(Task description) Pick out the lines below with "learned" and list them.

Stored records:
»»

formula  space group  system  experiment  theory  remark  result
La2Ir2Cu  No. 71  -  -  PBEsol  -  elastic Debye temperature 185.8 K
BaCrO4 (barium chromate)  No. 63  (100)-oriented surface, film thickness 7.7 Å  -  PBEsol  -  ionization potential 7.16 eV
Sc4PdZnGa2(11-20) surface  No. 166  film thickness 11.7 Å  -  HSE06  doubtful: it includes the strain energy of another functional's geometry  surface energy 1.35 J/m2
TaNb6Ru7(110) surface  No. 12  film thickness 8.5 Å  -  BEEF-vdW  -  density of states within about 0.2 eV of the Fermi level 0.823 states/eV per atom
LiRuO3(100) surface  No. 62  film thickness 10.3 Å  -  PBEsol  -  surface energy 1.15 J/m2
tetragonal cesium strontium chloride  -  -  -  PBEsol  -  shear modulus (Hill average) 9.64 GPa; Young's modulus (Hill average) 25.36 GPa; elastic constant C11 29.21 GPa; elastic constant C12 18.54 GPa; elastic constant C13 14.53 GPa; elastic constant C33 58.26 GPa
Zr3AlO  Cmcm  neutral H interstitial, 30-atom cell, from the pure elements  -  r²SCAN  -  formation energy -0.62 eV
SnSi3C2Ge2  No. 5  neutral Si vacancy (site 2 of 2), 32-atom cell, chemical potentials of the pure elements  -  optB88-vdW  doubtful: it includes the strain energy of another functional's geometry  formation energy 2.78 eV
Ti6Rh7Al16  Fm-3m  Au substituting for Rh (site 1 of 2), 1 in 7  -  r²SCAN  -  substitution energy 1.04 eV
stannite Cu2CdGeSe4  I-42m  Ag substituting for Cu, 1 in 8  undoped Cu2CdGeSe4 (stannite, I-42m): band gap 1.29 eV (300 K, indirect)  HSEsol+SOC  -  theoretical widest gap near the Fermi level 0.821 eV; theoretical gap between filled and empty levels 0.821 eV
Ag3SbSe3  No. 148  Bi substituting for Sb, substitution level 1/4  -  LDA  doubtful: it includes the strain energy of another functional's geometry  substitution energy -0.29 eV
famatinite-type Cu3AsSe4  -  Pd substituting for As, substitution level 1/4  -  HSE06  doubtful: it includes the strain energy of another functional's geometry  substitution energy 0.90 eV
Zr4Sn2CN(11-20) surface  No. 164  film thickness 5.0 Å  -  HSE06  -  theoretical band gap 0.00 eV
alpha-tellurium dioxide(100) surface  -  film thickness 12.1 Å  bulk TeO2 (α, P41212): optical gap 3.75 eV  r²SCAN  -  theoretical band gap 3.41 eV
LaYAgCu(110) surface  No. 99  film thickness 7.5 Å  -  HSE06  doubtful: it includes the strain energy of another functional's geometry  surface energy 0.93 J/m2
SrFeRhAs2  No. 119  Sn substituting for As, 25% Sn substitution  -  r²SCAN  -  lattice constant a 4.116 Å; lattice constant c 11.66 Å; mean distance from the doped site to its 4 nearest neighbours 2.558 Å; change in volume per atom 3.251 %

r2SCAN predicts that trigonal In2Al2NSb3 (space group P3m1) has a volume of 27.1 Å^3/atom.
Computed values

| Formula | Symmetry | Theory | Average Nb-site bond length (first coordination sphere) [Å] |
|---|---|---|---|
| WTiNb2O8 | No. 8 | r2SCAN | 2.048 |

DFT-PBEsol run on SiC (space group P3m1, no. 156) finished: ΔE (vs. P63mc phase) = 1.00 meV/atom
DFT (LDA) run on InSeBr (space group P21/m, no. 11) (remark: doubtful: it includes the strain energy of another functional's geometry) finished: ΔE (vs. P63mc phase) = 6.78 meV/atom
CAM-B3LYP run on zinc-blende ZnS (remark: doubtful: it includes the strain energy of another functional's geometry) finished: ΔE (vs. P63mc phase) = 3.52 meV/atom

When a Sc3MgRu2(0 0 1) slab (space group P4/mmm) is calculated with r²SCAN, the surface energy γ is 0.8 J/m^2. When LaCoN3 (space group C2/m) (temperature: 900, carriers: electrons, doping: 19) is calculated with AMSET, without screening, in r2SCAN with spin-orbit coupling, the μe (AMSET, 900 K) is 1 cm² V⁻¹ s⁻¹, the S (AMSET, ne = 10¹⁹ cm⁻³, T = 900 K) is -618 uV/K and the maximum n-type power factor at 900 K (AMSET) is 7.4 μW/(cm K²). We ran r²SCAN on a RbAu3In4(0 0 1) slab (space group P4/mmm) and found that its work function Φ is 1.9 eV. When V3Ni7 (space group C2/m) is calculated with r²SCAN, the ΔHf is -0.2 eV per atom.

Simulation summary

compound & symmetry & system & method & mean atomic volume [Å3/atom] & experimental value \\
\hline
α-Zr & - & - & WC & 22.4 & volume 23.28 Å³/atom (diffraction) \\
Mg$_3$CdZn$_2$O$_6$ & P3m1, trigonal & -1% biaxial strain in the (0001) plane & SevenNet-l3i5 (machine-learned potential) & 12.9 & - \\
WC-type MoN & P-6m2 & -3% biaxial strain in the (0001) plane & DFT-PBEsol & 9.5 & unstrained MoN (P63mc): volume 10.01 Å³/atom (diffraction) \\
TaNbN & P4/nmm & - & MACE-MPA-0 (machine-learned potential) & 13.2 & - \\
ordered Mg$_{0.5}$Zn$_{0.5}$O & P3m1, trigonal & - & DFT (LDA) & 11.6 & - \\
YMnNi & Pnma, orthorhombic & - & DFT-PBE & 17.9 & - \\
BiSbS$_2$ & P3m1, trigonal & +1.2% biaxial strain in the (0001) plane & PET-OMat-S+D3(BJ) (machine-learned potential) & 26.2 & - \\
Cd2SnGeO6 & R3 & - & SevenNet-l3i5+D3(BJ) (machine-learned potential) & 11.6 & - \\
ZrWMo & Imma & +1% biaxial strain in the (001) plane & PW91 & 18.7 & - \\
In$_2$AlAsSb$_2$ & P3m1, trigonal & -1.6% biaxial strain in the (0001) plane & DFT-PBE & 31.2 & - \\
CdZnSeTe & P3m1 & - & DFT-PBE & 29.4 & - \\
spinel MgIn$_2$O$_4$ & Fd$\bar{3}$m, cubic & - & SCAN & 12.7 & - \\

««

(Response to this task)
Mg$_3$CdZn$_2$O$_6$ & P3m1, trigonal & -1% biaxial strain in the (0001) plane & SevenNet-l3i5 (machine-learned potential) & 12.9 & - \\
TaNbN & P4/nmm & - & MACE-MPA-0 (machine-learned potential) & 13.2 & - \\
BiSbS$_2$ & P3m1, trigonal & +1.2% biaxial strain in the (0001) plane & PET-OMat-S+D3(BJ) (machine-learned potential) & 26.2 & - \\
Cd2SnGeO6 & R3 & - & SevenNet-l3i5+D3(BJ) (machine-learned potential) & 11.6 & - \\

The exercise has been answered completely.